Bases: spooq2.transformer.transformer.Transformer

Sets outiers within a DataFrame to a default value. Takes a dictionary with valid value ranges for each column to be cleaned.

Example

>>> transformer = ThresholdCleaner(
>>>     thresholds={
>>>         "created_at": {
>>>             "min": 0,
>>>             "max": 1580737513,
>>>             "default": None
>>>         },
>>>         "size_cm": {
>>>             "min": 70,
>>>             "max": 250,
>>>             "default": None
>>>         },
>>>     }
>>> )
Parameters:thresholds (dict) – Dictionary containing column names and respective valid ranges
Returns:The transformed DataFrame
Return type:pyspark.sql.DataFrame
Raises:exceptions.ValueError – Threshold-based cleaning only supports Numeric, Date and Timestamp Types! Column with name: {col_name} and type of: {col_type} was provided

Warning

Only Numeric, TimestampType, and DateType data types are supported!

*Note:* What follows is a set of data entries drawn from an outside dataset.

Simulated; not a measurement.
{"formula": "YSb5O12", "space_group": "R-3m", "property": "spin–orbit splittings at the band edges", "method": {"name": "r²SCAN with spin–orbit coupling", "program": "dft", "known_error": "In our tests on 11 semiconductors with no atom heavier than tellurium, r²SCAN's split-off energies were typically 5% under the measured ones (in Carrier and Wei, arXiv:cond-mat/0403409), while its gaps are usually too narrow, and its spin splittings have had only one test against measurement (Sakano et al., arXiv:1205.3005)."}, "notes": ["The bands, and so the gap, were made self-consistent with spin–orbit coupling, with no atom moved.", "The crystal has an inversion, which with time reversal keeps every level twofold, so no band's spins are split.", "Coordinates of k are in the reciprocal axes of the conventional cell.", "The remaining notes are on the crystal's structure and ground state.", "The gap in r²SCAN is typically 20 to 30% too narrow, by our tests."], "structure": {"cell": {"a": 7.274, "c": 15.963}, "sites": [["Y", "3a", 0, 0, 0], ["Sb", "6c", 0, 0, 0.3539], ["Sb", "9d", 0.5, 0, 0.5], ["O", "18h", 0.1236, 0.8764, 0.1305], ["O", "18h", 0.1323, 0.8677, 0.7131]], "relaxed_in": "r²SCAN", "starting_structure": "a guess, made by putting other elements into another crystal's structure, and relaxing or resizing it with learned potentials"}, "values": {"r²SCAN_gap_without_the_coupling_eV": 3.9, "r²SCAN_gap_with_the_coupling_eV": 3.89, "valence_top_at": "zone-boundary point k = (0, 0.5, 1)", "conduction_bottom_at": "zone-boundary point k = (0.5, 0, 0.5)", "valence_spin_splitting_meV": 0, "valence_spin_splitting_coefficient_α_eV_Å": 0, "conduction_spin_splitting_meV": 0, "conduction_spin_splitting_coefficient_α_eV_Å": 0}, "ground_state": {"method": "r²SCAN", "program": "dft", "energy_above_hull_meV_per_atom": 39, "magnetic_order": "none"}, "notes_on_the_results": {"notes": ["Without the coupling, neither edge is a threefold level that lies clear of the other bands, so no split-off energy is given."]}, "run_times": {"this_property": ["r²SCAN+SOC single point with band energies (18 atoms, 50 k-points, with a search for the band edges over many further k-points): 15 s on 16 vCPUs (AMD EPYC)."]}}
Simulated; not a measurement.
{"formula": "Na2Ca2F7", "space_group": "P-4m2", "property": "band gap", "method": {"name": "HSE06, without phonons or spin–orbit coupling", "program": "dft", "known_error": "We have no test on such magnets, and in our tests on 44 magnetic insulators of 3d metals HSE06 missed the measured gap by 0.7 eV on average."}, "notes": ["The remaining notes are on the crystal's structure and ground state.", "r²SCAN can choose the wrong magnetic order, or give one to a crystal that really has none."], "caution": "The crystal's structure or ground state is in some doubt; see the notes after the results.", "structure": {"cell": {"a": 3.955, "c": 9.609}, "sites": [["Na", "2g", 0, 0.5, 0.3757], ["Ca", "2g", 0, 0.5, 0.8599], ["F", "1a", 0, 0, 0], ["F", "1b", 0.5, 0.5, 0], ["F", "1c", 0.5, 0.5, 0.5], ["F", "2e", 0, 0, 0.2782], ["F", "2f", 0.5, 0.5, 0.2692]], "relaxed_in": "r²SCAN", "starting_structure": "a calculated one from the Alexandria database"}, "values": {"band_gap_eV": 1.79, "gap_type": "direct", "valence_top_at": "Z", "conduction_bottom_at": "Z", "least_direct_gap_eV": 1.79, "sizes_of_the_largest_moments_within_atomic_spheres_μB": {"F": 0.56}}, "ground_state": {"method": "r²SCAN", "program": "dft", "energy_above_hull_meV_per_atom": 62, "band_gap_eV": 0.72, "magnetic_order": "ferromagnetic", "kind_of_order_is_decided_in_this_method": false}, "notes_on_the_results": {"notes": ["Both edges belong to the minority spin.", "The remaining notes are on the crystal's structure and ground state.", "The magnetic order is undecided, since the lowest states are too close to rank with confidence.", "The gap depends on the order: in r²SCAN and on the same k-points, another state, with opposed spins and no net moment, has a gap that is 0.06 eV wider."]}, "run_times": {"this_property": ["HSE06 single point with band energies (11 atoms, 64 k-points, bands at 1 k-point, spin-polarised): 35 s on 16 vCPUs (Intel Xeon)."]}}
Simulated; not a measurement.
{"formula": "Sr3Ga2TaO9", "space_group": "P-3m1", "property": "altermagnetism and spin splitting", "method": {"name": "r²SCAN", "program": "dft", "known_error": "Its classing of a given order agreed with a second analysis for all 137 antiferromagnets in our tests, so it is as sure as the calculated order and structure."}, "notes": ["These values belong to the calculated collinear order, which may well not be the real one, and another order would have others.", "The values leave out spin–orbit coupling.", "The remaining notes are on the crystal's structure and ground state.", "r²SCAN can give a metal moments that are too large, or that the real one lacks, and can choose the wrong order."], "caution": "The crystal's structure or ground state is in some doubt; see the notes after the results.", "structure": {"cell": {"a": 5.543, "c": 6.869}, "sites": [["Sr", "1a", 0, 0, 0], ["Sr", "2d", "1/3", "2/3", 0.3215], ["Ga", "2d", "1/3", "2/3", 0.8322], ["Ta", "1b", 0, 0, 0.5], ["O", "3e", 0.5, 0, 0], ["O", "6i", 0.1669, 0.8331, 0.6666]], "relaxed_in": "r²SCAN", "starting_structure": "a calculated one from the Alexandria database"}, "values": {"is_altermagnet": false, "largest_spin_moment_within_a_sphere_μB": 0.26}, "ground_state": {"method": "r²SCAN", "program": "dft", "energy_above_hull_meV_per_atom": 57, "magnetic_order": "antiferromagnetic", "kind_of_order_is_decided_in_this_method": false}, "notes_on_the_results": {"notes": ["In the calculated order, spins are parallel out to 5.54 Å, and opposed in all of the O1–O1 pairs at 6.87 Å and in none at 7.33 Å. An element's sites are numbered as they come in the structure. The real crystal's pattern can be another.", "It isn't an altermagnet, since a translation takes one spin's atoms to the other's, which makes the two spins' bands the same at every k-point. None of the orders that were searched is one.", "The remaining notes are on the crystal's structure and ground state.", "The magnetic order is undecided, since the lowest states are too close to rank with confidence.", "The ground state's Fermi level lies about 0.2 eV below a gap of about 4.4 eV, with 2 holes between them for every 30 atoms. The crystal's carriers and moments are those of holes in its anions' p bands. A functional without exact exchange spreads such holes too far, and so can a hybrid on the same symmetric structure. A real crystal would probably trap them, on single anions or in bonds between two, and not be a magnetic metal."]}}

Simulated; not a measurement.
{"formula": "Zr3RuO", "space_group": "Cmcm", "property": "Bader charges", "method": {"name": "r²SCAN, with Bader's analysis of the density", "program": "our DFT code", "known_error": "In our tests on over 100 crystals, our DFT code's and VASP's mean charges of an element differed by 0.01 e in the median, and by about 0.3 e at most, in perchlorates, where our DFT code's match a calculation with all the electrons."}, "notes": ["Sites are numbered by element in the order of the structure's list, and are given only where an element's atoms differ by 0.05 e or more.", "A Bader charge is not an oxidation state: in a salt it's usually smaller, and in an alloy it also counts how the atoms share the space.", "Our own script averages the atoms' charges, and gives any maximum of the density on a bond between two like atoms of a non-metal or metalloid to those atoms.", "Electrons between the atoms, as in an electride, count as an atom's unless the density has a maximum there."], "structure": {"cell": {"a": 3.296, "b": 11.431, "c": 8.915}, "sites": [["Zr", "4c", 0, 0.0573, 0.25], ["Zr", "8f", 0, 0.3645, 0.0596], ["Ru", "4c", 0, 0.7464, 0.25], ["O", "4a", 0, 0, 0]], "relaxed_in": "r²SCAN", "starting_structure": "a calculated one from the Open Quantum Materials Database"}, "values": {"mean_charges_e": {"Zr": 1.32, "Ru": -2.44, "O": -1.5}, "charges_of_unlike_sites_e": {"Zr1": 1.12, "Zr2": 1.41}, "mean_basin_volumes_Å3": {"Zr": 15.4, "Ru": 26.7, "O": 11.1}}, "ground_state": {"method": "r²SCAN", "program": "our DFT code", "energy_above_hull_meV_per_atom": 50, "magnetic_order": "none"}, "run_times": {"this_property": ["Our DFT code, r²SCAN single point with Bader charges (10 atoms, 600 k-points): 35 s on 4 vCPUs (AMD EPYC)."]}}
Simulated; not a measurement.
{"formula": "BiCu6Se6", "space_group": "Pnma", "property": "Bader charges", "method": {"name": "r²SCAN, with Bader's analysis of the density", "program": "our DFT code", "known_error": "In our tests on over 100 crystals, our DFT code's and VASP's mean charges of an element differed by 0.01 e in the median, and by about 0.3 e at most, in perchlorates, where our DFT code's match a calculation with all the electrons."}, "notes": ["Sites are numbered by element in the order of the structure's list, and are given only where an element's atoms differ by 0.05 e or more.", "A Bader charge is not an oxidation state: in a salt it's usually smaller, and in an alloy it also counts how the atoms share the space.", "Our own script averages the atoms' charges, and gives any maximum of the density on a bond between two like atoms of a non-metal or metalloid to those atoms.", "Electrons between the atoms, as in an electride, count as an atom's unless the density has a maximum there.", "The values leave out spin–orbit coupling."], "values": {"mean_charges_e": {"Bi": 1.06, "Cu": 0.41, "Se": -0.59}, "charges_of_unlike_sites_e": {"Cu1": 0.44, "Cu2": 0.42, "Cu3": 0.37, "Cu4": 0.4, "Cu5": 0.4, "Cu6": 0.42, "Se1": -0.66, "Se2": -0.48, "Se3": -0.67, "Se4": -0.39, "Se5": -0.69, "Se6": -0.63}, "mean_basin_volumes_Å3": {"Bi": 25.4, "Cu": 13.7, "Se": 25.3}}, "structure": {"cell": {"a": 9.625, "b": 3.984, "c": 27.059}, "sites": [["Bi", "4c", 0.1021, 0.25, 0.1402], ["Cu", "4c", 0.0294, 0.25, 0.6151], ["Cu", "4c", 0.0728, 0.25, 0.523], ["Cu", "4c", 0.0826, 0.25, 0.9935], ["Cu", "4c", 0.1614, 0.25, 0.7606], ["Cu", "4c", 0.1738, 0.25, 0.287], ["Cu", "4c", 0.278, 0.25, 0.4454], ["Se", "4c", 0.0243, 0.25, 0.435], ["Se", "4c", 0.1388, 0.25, 0.8999], ["Se", "4c", 0.2146, 0.25, 0.6729], ["Se", "4c", 0.3211, 0.25, 0.8329], ["Se", "4c", 0.3324, 0.25, 0.5341], ["Se", "4c", 0.4808, 0.25, 0.2684]], "relaxed_in": "r²SCAN", "starting_structure": "a calculated one from the Materials Project"}, "ground_state": {"method": "r²SCAN", "program": "our DFT code", "energy_above_hull_meV_per_atom": 28, "magnetic_order": "none"}, "notes_on_the_results": {"notes": ["The remaining notes are on the crystal's structure and ground state.", "The ground state's Fermi level lies about 0.5 eV below a gap of about 0.3 eV, with 4 holes between them for every 52 atoms."]}, "run_times": {"this_property": ["Our DFT code, r²SCAN single point with Bader charges (52 atoms, 84 k-points): 6.1 min on 16 vCPUs (Intel Xeon)."]}}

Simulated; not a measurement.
{"formula": "Bi2GeO5", "space_group": "C2/c", "property": "spin–orbit splittings at the band edges", "method": {"name": "r²SCAN with spin–orbit coupling", "program": "dft", "known_error": "In our tests on 11 semiconductors with no atom heavier than tellurium, r²SCAN's split-off energies were typically 5% under the measured ones (in Carrier and Wei, arXiv:cond-mat/0403409), while its gaps are usually too narrow, and its spin splittings have had only one test against measurement (Sakano et al., arXiv:1205.3005)."}, "notes": ["The bands, and so the gap, were made self-consistent with spin–orbit coupling, with no atom moved.", "The crystal has an inversion, which with time reversal keeps every level twofold, so no band's spins are split.", "Coordinates of k are in the reciprocal axes of the conventional cell.", "The remaining notes are on the crystal's structure and ground state.", "With spin–orbit coupling a gap in r²SCAN is usually too narrow, so it needn't be nearer the real one than the gap without."], "caution": "The crystal's structure or ground state is in some doubt; see the notes after the results.", "structure": {"cell": {"a": 15.097, "b": 7.027, "c": 11.242, "beta": 122.27}, "sites": [["Bi", "8f", 0.0461, 0.2442, 0.4911], ["Bi", "8f", 0.1431, 0.1114, 0.8463], ["Ge", "8f", 0.1825, 0.4088, 0.3141], ["O", "8f", 0.0239, 0.086, 0.9079], ["O", "8f", 0.0883, 0.5072, 0.1515], ["O", "8f", 0.1263, 0.2017, 0.3339], ["O", "8f", 0.1982, 0.1339, 0.6727], ["O", "8f", 0.2046, 0.4357, 0.9504]], "relaxed_in": "r²SCAN", "starting_structure": "a calculated one from the Alexandria database"}, "values": {"r²SCAN_gap_without_the_coupling_eV": 3.11, "r²SCAN_gap_with_the_coupling_eV": 2.71, "valence_top_at": "Γ", "conduction_bottom_at": "zone-boundary point k = (0.5, 0.5, −0.5)", "valence_spin_splitting_meV": 0, "valence_spin_splitting_coefficient_α_eV_Å": 0, "conduction_spin_splitting_meV": 0, "conduction_spin_splitting_coefficient_α_eV_Å": 0}, "measured": ["Measured on Bi2GeO5 (orthorhombic, Cmc21): optical gap 3.35 eV (powder, nanostructure, from absorption edge near 370 nm, nanosheet microflowers, UV-vis diffuse reflectance)."], "ground_state": {"method": "r²SCAN", "program": "dft", "energy_above_hull_meV_per_atom": 51, "magnetic_order": "none"}, "notes_on_the_results": {"notes": ["Without the coupling, neither edge is a threefold level that lies clear of the other bands, so no split-off energy is given.", "The remaining notes are on the crystal's structure and ground state.", "Another structure of this formula, one from the Materials Project in space group Cmc2_1, lies 43 meV per atom below the crystal.", "The ground state's band edges weren't searched for again with spin–orbit coupling, so its gap with that may be too wide.", "Without spin–orbit coupling, a wide gap in r²SCAN of an oxide of Bi is typically within about 10% of the measured edge of absorption."]}, "run_times": {"this_property": ["r²SCAN+SOC single point with band energies (32 atoms, 24 k-points, with a search for the band edges over many further k-points): 41 s on 16 vCPUs (AMD EPYC)."]}}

transform(input_df)[source]

Performs a transformation on a DataFrame.

Parameters:input_df (pyspark.sql.DataFrame) – Input DataFrame
Returns:Transformed DataFrame.
Return type:pyspark.sql.DataFrame

Note

This method does only take the Input DataFrame as a parameters. All other needed parameters are defined in the initialization of the Transformator Object.